Interview: Secret Life Of Bees Featuring Queen Latifah



As August Boatwright in The Secret Life of Bees, Latifah translates her immense energy and warmth into a maternal strength, playing the oldest of three sisters who take in a white orphan and her black caretaker at the height of the Civil Rights movement. She talked with a room full of admiring journalists about playing a black female character who isn't a stereotype, cooperating with her bee co-stars, and toward the end, things got a little political. Queen Latifah wants you to know you have no idea who she'll vote for in that voting booth!

How was working with the bees?
I was like, look guys, I'm not gonna smash one of y'all. Just don't sting me. And they were very fine to me, since they get moody sometimes, especially when it's cold outside. And we shot on some kind of chilly days.

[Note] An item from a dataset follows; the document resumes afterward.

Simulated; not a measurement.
{"formula": "Zn4SeS3", "space_group": "R3m", "property": "spin–orbit splittings at the band edges", "method": {"name": "r²SCAN with spin–orbit coupling", "program": "dft", "known_error": "In our tests on 11 semiconductors with no atom heavier than tellurium, r²SCAN's split-off energies were typically 5% under the measured ones (in Carrier and Wei, arXiv:cond-mat/0403409), while its gaps are usually too narrow, and its spin splittings have had only one test against measurement (Sakano et al., arXiv:1205.3005)."}, "notes": ["The bands, and so the gap, were made self-consistent with spin–orbit coupling, with no atom moved.", "The remaining notes are on the crystal's structure and ground state.", "The gap in r²SCAN is typically 20 to 30% too narrow, by our tests."], "structure": {"cell": {"a": 3.859, "c": 37.836}, "sites": [["Zn", "3a", 0, 0, 0], ["Zn", "3a", 0, 0, 0.2445], ["Zn", "3a", 0, 0, 0.4963], ["Zn", "3a", 0, 0, 0.748], ["Se", "3a", 0, 0, 0.3092], ["S", "3a", 0, 0, 0.0615], ["S", "3a", 0, 0, 0.558], ["S", "3a", 0, 0, 0.8097]], "relaxed_in": "r²SCAN", "starting_structure": "a calculated one from the Alexandria database"}, "values": {"r²SCAN_gap_without_the_coupling_eV": 2.14, "r²SCAN_gap_with_the_coupling_eV": 2.03, "valence_top_at": "Γ", "conduction_bottom_at": "Γ", "valence_spin_splitting_meV": 0, "valence_spin_splitting_coefficient_α_eV_Å": "under 0.05", "conduction_spin_splitting_meV": 0, "conduction_spin_splitting_coefficient_α_eV_Å": "under 0.05"}, "ground_state": {"method": "r²SCAN", "program": "dft", "energy_above_hull_meV_per_atom": 9, "magnetic_order": "none"}, "notes_on_the_results": {"notes": ["Without the coupling, neither edge is a threefold level that lies clear of the other bands, so no split-off energy is given.", "Spins at the valence edge: the band's two branches lie within 1 meV of each other. Near Γ they have no splitting that is linear in k, or one with a coefficient under 0.05 eV Å.", "Spins at the conduction edge: the band's two branches lie within 1 meV of each other. Near Γ they have no splitting that is linear in k, or one with a coefficient under 0.05 eV Å."]}, "run_times": {"this_property": ["r²SCAN+SOC single point with band energies (8 atoms, 100 k-points, with a search for the band edges over many further k-points): 49 s on 16 vCPUs (AMD EPYC)."]}}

How did you get yourself into the more emotional moments of the story?
Music is very important to me. I connect probably quicker through music than I do through any other medium. I could literally play one verse of a Clark Sisters record, or eights bars, and something strikes me in such a way that it brings me right there. Usually I'm looking to some type of gospel, which tends to get right to my spirit. This movie, I can honestly say, I was so present. I was so in August's body. It was like, I know this person. I felt like these are my sisters. This is where we live, this is what we do, Zach is my godson, all these women are my friends. I just felt her. I felt connected to where we were, what was going on at that moment. Like I said, more than any film that I've done in a long time.

Did you have relatives or ancestors who personally experienced the Civil Rights movement?No, not really. I'm not related to any black person in the country... of course I got relatives! [The entire room bursts out laughing] My dad works with me on a lot of movies. Any question I had, I can just ask him, for someone who was actually around at that time. I also kind of grew up in the South. My grandmother and my aunts and uncles, a lot of them were from Maryland and Virginia. I experienced some racism in New York. Just go try to get a cab, you'll feel it. They'll pass me and pick you up. That immediately connects you to how painful it is. That's the kind of things that affected me as a kid.